His Honour Judge Toulmin CMG, QC

 It was with great sadness that TeCSA learned of the recent death of His Honour Judge Toulmin CMG, QC.  I am sure I am not alone when I say I feel privileged to have had the opportunity to stand before and alongside Judge Toulmin on both a professional and personal basis.

Professionally, called to the bar in 1965, his first appointment of note was as Chairman of the Young Barrister’s Committee in 1973. Judge Toulmin CMG QC continued to impress as a barrister, being appointed Queen’s Counsel in 1980, and appointed Recorder of the Crown Court in 1984. A promotion followed, to become an Official Referee in 1997, then a Judge in the newly named Technology and Construction Court in 1998.

Judge Toulmin is to be thanked in the world of adjudication law for deciding a point parliament has now legislated upon in Part 8 of the Local Democracy, Economic Development and Construction Act 2009. It was the case of the yellow banana, the slip rule. Bloor Construction (UK) Limited v Bowmer & Kirkland (London) Limited (2000) the issue was whether the adjudicator could alter his own decision to correct a clerical mistake or error arising from an accidental slip or omission, and if so in what circumstances.

These are but small examples from a long and illustrious career.  We have a lot for which to thank Judge Toulmin.  He will be sorely missed across the industry.

Simon Tolson

 

Things may never be the same again!

The Master of the Rolls has called for a debate on scrapping disclosure and live evidence in commercial cases. “Mainland continental Europe manages largely without disclosure and live witnesses, and the result is not the collapse of society,” Lord Neuberger said. “More importantly the result is much cheaper litigation. And, in these days of increasing cost-consciousness, that is very important and it is something which should make us sit up and think – especially when some of those courts are offering English language hearings.”

Jacko’s changes postponed but on their way!

Implementation of Part 2 of the Legal Aid, Sentencing and Punishment of Offenders Bill has been deferred to April 2013 (from October 2012). Part 2 deals with litigation funding and costs and implements Jackson LJ’s recommendations for civil litigation costs reform.
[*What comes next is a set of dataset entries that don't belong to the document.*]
Cd2TeSe (space group R3m), (11-20) surface, ending in Cd2TeSe over Cd2TeSe, from the bulk band edges by r2SCAN+rVV10 => electron affinity 4.8 eV
Ba1 Ge4 O9 (space group P321), (10-11) surface plane, terminated by a half layer of O over Ge, from the bulk band edges by DFT-HSE06 => electron affinity 3.5 eV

DFT results

Mo1 Nb5 Sn2 (P-4m2, no. 115) was studied in PET-OMAD-S (machine-learned potential), where its frequency of the lowest Γ-point optical mode (negative values denote imaginary frequencies) equals 94.35 cm^-1.
Within PET-MAD-S 1.6 (machine-learned potential), Al1 B1 In2 Sb4 (Pm, no. 6) is found to have a frequency of the lowest Γ-point optical mode (negative values denote imaginary frequencies) of 29.74 cm^-1.
Hg2 In2 Sr1 (I4/mmm, no. 139) (on the lattice of SrHg2Al2) was studied in GGA-PBEsol, where its frequency of the lowest Γ-point optical mode (negative values denote imaginary frequencies) equals 42.44 cm^-1.
F3 K1 (R-3m, no. 166) was studied in GGA-PBEsol, where its frequency of the lowest Γ-point optical mode (negative values denote imaginary frequencies) equals 116.5 cm^-1, its ε∞ (isotropic average) equals 2.554, its zero-frequency electronic refractive index (directional average) equals 1.598 and its Δn (ne − no) equals 0.617.
Within r²SCAN, LaNiPdAs2 (I-4m2) (+1% biaxial strain in the (110) plane) is found to have a frequency of the lowest Γ-point optical mode (negative values denote imaginary frequencies) of -38.91 cm^-1.
Within GGA-PBEsol, ordered Sn0.4Si0.4Ge0.2 (R3m, no. 160) (-2.4% uniaxial strain along [0001], other dimensions held) is found to have a frequency of the lowest Γ-point optical mode (negative values denote imaginary frequencies) of 33.75 cm^-1.
Mg1 Se3 Zn2 (Pmn2_1, no. 31) was studied in GGA-PBEsol, where its frequency of the lowest Γ-point optical mode (negative values denote imaginary frequencies) equals 41.64 cm^-1, its ε∞ (isotropic average) equals 6.397, its κl,avg (300 K) equals 10.66 W m⁻¹ K⁻¹, its average lattice thermal conductivity of the isotopically pure crystal at 300 K equals 11.05 W m⁻¹ K⁻¹ and its zero-frequency electronic refractive index (directional average) equals 2.529. Experimentally, Mg1 Se3 Zn2 (alloy, P63mc) has a thermal conductivity of 2.287 W/(m K) (295 K, photopyroelectric calorimetry).
Within HSE, Mn2IrB2 (Cmmm) is found to have a frequency of the lowest Γ-point optical mode (negative values denote imaginary frequencies) of 167.5 cm^-1.
I1 Li1 (P-3m1, no. 164) (-0.5% uniaxial strain along [1-100]) was studied in HSE06+D3, where its frequency of the lowest Γ-point optical mode (negative values denote imaginary frequencies) equals 44.55 cm^-1.
Ca2MgH6 (P-3m1) was studied in GGA-PBEsol, where its frequency of the lowest Γ-point optical mode (negative values denote imaginary frequencies) equals -520.9 cm^-1, its ε∞ (isotropic average) equals 5.573, its zero-frequency electronic refractive index (directional average) equals 2.361 and its Δn (ne − no) equals 0.044.
Al1 Mn1 Os1 (P4/nmm, no. 129) (+1% uniaxial strain along [100]) was studied in HSE, where its frequency of the lowest Γ-point optical mode (negative values denote imaginary frequencies) equals 126.3 cm^-1.
Within GGA-PBEsol, GeSi5N8 (F-43m) is found to have a frequency of the lowest Γ-point optical mode (negative values denote imaginary frequencies) of 282.9 cm^-1, a κl,avg (300 K) of 80.73 W m⁻¹ K⁻¹ and an average lattice thermal conductivity of the isotopically pure crystal at 300 K of 86.13 W m⁻¹ K⁻¹.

When Sir Rupert Jackson’s cost reforms are finally implemented there will be significant changes to the CPR in store for us all. We here reliable gossip that CPR 3 will see change.
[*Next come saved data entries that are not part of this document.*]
Computed values

formula & system & theory & remark & surface-normal component of the infrared intensity per cell [km/mol] \\
\hline
otherwise H-covered Si(110) & band of the antisymmetric stretch of H bonded to two Si (one mode per cell) at the reacting site after the step SiH2Cl* → SiH* + HCl(g) (at two bonded surface atoms (Si-SiH2Cl and Si-H)), 1.3 nm² cell & rev-vdW-DF2 & not checked against measurements; the product may have lower forms & 54 \\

Simulation summary

GaMgON (Pca21) by DFT-r2SCAN -> conduction-band effective mass 0.27 m0
RhK2Cl2F4 (I4/mmm) by r2SCAN + SOC -> spin magnetization 0.07 T
Rb2CaMnI6 (R-3) by r2SCAN+U+rVV10 -> conduction-band effective mass 3.90 m0
In3ZnCa3 (C2/m) by DFT-r2SCAN -> DOS at the Fermi level 0.53 per eV per atom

At the HSE06 level, V_{Ga} (q = 0) in MnGa2SbO8 in Cmmm (supercell size: 24 atoms, reference: pure elements) (remark: doubtful: it includes the strain energy of another functional's geometry) shows an E_f of 11.29 eV.
According to GGA-PBEsol, Rh_{Pt} (q = 0) in YRhPt in Imma (supercell size: 36 atoms) (remark: doubtful: it relaxed to a cell whose proportions differ from the given one's by over 8%) has a density of states N(E) averaged over approximately E_F ± 0.4 eV of 0.739 states/eV per atom.
According to PET-OMAD-S (machine-learned potential), the (0 1 0) face of Ir2S3 in Pbcn (6.0 Å thick) has a surface energy σ of 1.33 J/m2.
At the r²SCAN level, the (0 1 0) face of ordered In0.5Al0.5S in Ima2 (18.0 Å thick) shows a surface energy σ of 0.42 J/m2.
According to GGA-PBEsol, the (110) surface of Sc2PdAg in P4/mmm (7.0 Å film) has a workfunction of 3.53 eV.
According to HSE12, the (001) surface of SmRhO3 in Pnma (5.3 Å film) has a highest spin moment of any atom of 4.902 Bohr magnetons.
According to HSE06, the (0 1 0) face of Y6NiBr10 in P-1 (8.1 Å thick) has a computed bandgap energy of 1.19 eV.
At the LDA level, ordered Ba1.5Sr0.5Si3 in Amm2 shows a density of states N(E) averaged over approximately E_F ± 0.4 eV of 0.484 states/eV per atom.
At the PBEsol+DMFT level, Fe_{In} in YInO3 in P6_3cm (1 in every 6 substituted) shows a largest screened d-shell local moment in the paramagnetic phase of 4.703 Bohr magnetons and a largest instantaneous d-shell magnetic moment of 4.731 Bohr magnetons.
According to HSE06, the (1 0 0) face of PdCo2Ge2 in P4/mbm (6.8 Å thick) (remark: doubtful) has a workfunction of 4.64 eV.
At the r²SCAN level, LaIrPd in Imma shows a Θ_D (elastic) of 237.7 K.
At the LDA level, a sheet of CdSn2O2Br2 shows a VBM depth below vacuum of 6.09 eV.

While the headline Jackson reforms continue their progress through Parliament, the Rule Committee has been working on changes to the Civil Procedure Rules that will introduce some of the judge’s less controversial recommendations. But they are no less significant for that. Sir Rupert Jackson has been giving a series of lectures on his reforms, the most recent of which deals with the assessment of costs. The changes will affect litigation cases of all sizes, but they are all being held in abeyance until April 2013. TeCSA will keep you posted as we hear more.
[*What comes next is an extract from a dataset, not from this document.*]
We ran r2SCAN on an In atom (with a share of the trapped electrons; neighbours O at 2.15, 2.17, 2.19 and 2.58 Å; nearest metal Ga at 2.65 Å; 1.97 Å from the defect) at an O vacancy holding one H (charge -1; as H on metal; the missing O was bonded to 2 In and 1 Ga; nearest metals Ga at 1.9 Å, In at 2.0 Å, In at 2.2 Å, Zn at 3.3 Å and Zn at 3.4 Å) in low-density non-crystalline InGaZnO4 (mass density 4.75 g/cm³) (remark: not checked against measurements; a learned potential made the glass; the structure isn't a minimum in HSE06; metals trap two of the electrons, and in HSE06 such forms are almost never as stable as charge +1; without the cell's charged background, about 0.2 eV higher per unit of positive charge; with the core hole its sign may differ) and found that its initial-state In 1s core-level shift (CLS) from the mean In binding energy in the defect-free film is 0.58 eV and its initial-state In 1s core-level binding energy shift relative to the same atom in the defect-free structure is 0.23 eV.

{"formula": "carborundum", "sg": "P6_3mc", "case": "primary knock-on silicon atom, 4H polytype, PKA on one of the inequivalent sites with 4 C nearest neighbors, 192-atom supercell at 0 K, recoil along [0.71 0.07 -0.78 1], 22° from the direction to a bonded neighbor, impact parameter 0.7 Å with the C atom 1.8 Å ahead", "xc": "r2SCAN molecular dynamics", "remark": "not checked against measurements", "displacement threshold energy Ed for creating a stable defect of any kind [eV]": 64.5, "threshold displacement energy for Frenkel pair formation (not necessarily involving the struck atom) [eV]": 64.5}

It’s pretty clear these new rules will give the judiciary the tools they ‘need’ to take control of case management without being seen to be meddling. However many solicitors doing specialist work do fear that the art of the possible in very large cases will be lost, as has been the situation on a terabyte plus datasets with standard disclosure under CPR 31 and 10 month TCC timetables for massive cases. 

Case management backfires

In January Bevan Ashford faced legal action over advice given free of charge by a newly qualified solicitor. Given the number of firms out there offering a free half-hour of advice to new clients, it is no surprise that so many solicitors have commented on the story.

But there is a whole other aspect to the case, which might affect how far judges are prepared to go in future when it comes to managing trials. Padden v Bevan Ashford was an example of quite daring (if ultimately flawed) case management, at a time when Lord Justice Jackson and the senior judiciary are seeking to instil a ‘change in culture’ towards a more hands-on attitude to managing cases by judges. But in this instance it backfired.